Two USACM members have been recognized by the ACM, and we wish to spread the news and offer our best wishes. Eugene Spafford, Chair of USACM, has been recognized with the President’s Award. The award recognizes individuals who have “demonstrated their exceptional abilities to advance computing technology and enhance its impact for the benefit of society through generosity, creativity and dedication to their respective missions.” Past recipients of the President’s Award include Edward Lazowska and Robert Kahn. Dr. Spafford is a Professor at Purdue University, with appointments in both Computer Science and Electrical and Computer Engineering.

USACM member David Wise has received the 2006 Award for Outstanding Contribution to ACM. Wise chaired the ACM Special Interest Group on Programming Languages (SIGPLAN) and has held the ACM positions of vice president and secretary-treasurer. He led the creation of the Federated Computing Research Conference to facilitate communication among researchers in different computer science and engineering fields. Wise helped advance the usability and content of ACM’s world-renowned Digital Library by creating its subscription and copyright policy, and advocating for early inclusion of newsletters and conference proceedings from ACM’s Special Interest Groups. An ACM Fellow since 2004, he is currently a member of ACM Council as well as several other executive committees. Dr. Wise is a Professor of Computer Science at Indiana University.

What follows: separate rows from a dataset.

ScGa2AlN4 (P-42m, #111), biaxially strained by -2.4% in the (100) plane | PET-OMat-S (machine-learned potential) | volume: 11.9 Å³/atom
First-principles data

Within EAM (force field), Ta11 W1 (Cmmm, No. 65) is found to have a Hill-averaged shear modulus GH of 72.89 GPa, an isotropic Young's modulus in the Voigt–Reuss–Hill (VRH) scheme of 195.1 GPa, a ν (Hill average) of 0.338, a longitudinal sound velocity vl (polycrystalline) of 4.198 km/s, an isotropic aggregate VS of 2.076 km/s and a Debye temperature from elastic constants of 265.8 K.
Within EAM (force field), Co3 Fe2 Ni1 Pt2 (Amm2, No. 38) (remark: doubtful: it relaxed to a cell whose proportions differ from the given one's by over 8%) is found to have a Hill-averaged shear modulus GH of 73.82 GPa, an isotropic Young's modulus in the Voigt–Reuss–Hill (VRH) scheme of 199.7 GPa, a ν (Hill average) of 0.352, a longitudinal sound velocity vl (polycrystalline) of 4.947 km/s, an isotropic aggregate VS of 2.362 km/s and a Debye temperature from elastic constants of 349.7 K.
Within SevenNet-0 (machine-learned potential), Cr1 Ir1 O6 Tl1 (P312, No. 149) is found to have a Hill-averaged shear modulus GH of 18.52 GPa, an isotropic Young's modulus in the Voigt–Reuss–Hill (VRH) scheme of 51.67 GPa, an elastic tensor component C11 of 166.6 GPa, an elastic tensor component C12 of 101.6 GPa, an elastic tensor component C13 of 57.23 GPa and an elastic tensor component C33 of 73.98 GPa.
Within PET-OMAD-S (machine-learned potential), Au2 Ba1 Hf1 Se4 (I222, No. 23) (in the unit cell of BaAg2HfSe4) is found to have a Hill-averaged shear modulus GH of 6.05 GPa, an isotropic Young's modulus in the Voigt–Reuss–Hill (VRH) scheme of 17.20 GPa, a ν (Hill average) of 0.422, a longitudinal sound velocity vl (polycrystalline) of 2.380 km/s, an isotropic aggregate VS of 0.875 km/s and a Debye temperature from elastic constants of 98.66 K.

DFT results

SevenNet-0 (machine-learned potential) predicts that ordered AlAs₀.₅Sb₀.₅ (space group R3m, #160) (remark: without LO-TO splitting) has a maximum zone-center phonon frequency (no LO-TO splitting) of 314 cm⁻¹.

PBEsol gives YTaO₄ (space group P4̄m2, #115) (remark: without LO-TO splitting) a maximum zone-center phonon frequency (no LO-TO splitting) of 664 cm⁻¹. In the lab, YTaO4 (C2/c) shows a highest zone-centre phonon of 825 cm⁻¹ (powder, Raman at room temperature).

From the official ACM press release on the President’s Award:

Professor Spafford, considered one of the most influential leaders in information security, is being cited for his extensive and continuing record of service to the computing community, including major companies and government agencies. He was a member of the President’s Information Technology Advisory Committee (PITAC) from 2003-2005. He was also a senior advisor to the National Science Foundation’s (NSF) Assistant Director of the CISE (Computer and Information Sciences and Engineering) Directorate during the 2003-2004 academic year. In addition, Professor Spafford has been a senior advisor and consultant on security, cybercrime, and policy issues to several agencies, including the U.S. Air Force, the National Security Agency, the Government Accountability Office, the Federal Bureau of Investigation, and the Department of Energy. He has testified on numerous occasions before various committees of the U.S. House of Representatives on information security and public policy issues.

Among Professor Spafford’s research and service honors are the 2006 Outstanding Contribution Award of the ACM Special Interest Group on Security, Audit and Control (SIGSAC); the 2004 Making a Difference Award of the ACM Special Interest Group on Computing and Society (SIGCAS); and the 2006 IEEE Computer Society Technical Achievement Award. In 2000, he received the National Computer Systems Security Award from the National Institute of Standards and Technology (NIST) and the National Computer Security Center (NCSC), and was named to the Information Systems Security Association (ISSA) Hall of Fame in 2001. He is a Fellow of ACM, the American Association for the Advancement of Science (AAAS), and the Institute of Electrical and Electronic Engineers (IEEE). He has also been recognized with several awards in education, including the 2004 IEEE Taylor L. Booth Medal, and the top three awards for teaching at Purdue University.

USACM extends its warmest congratulations.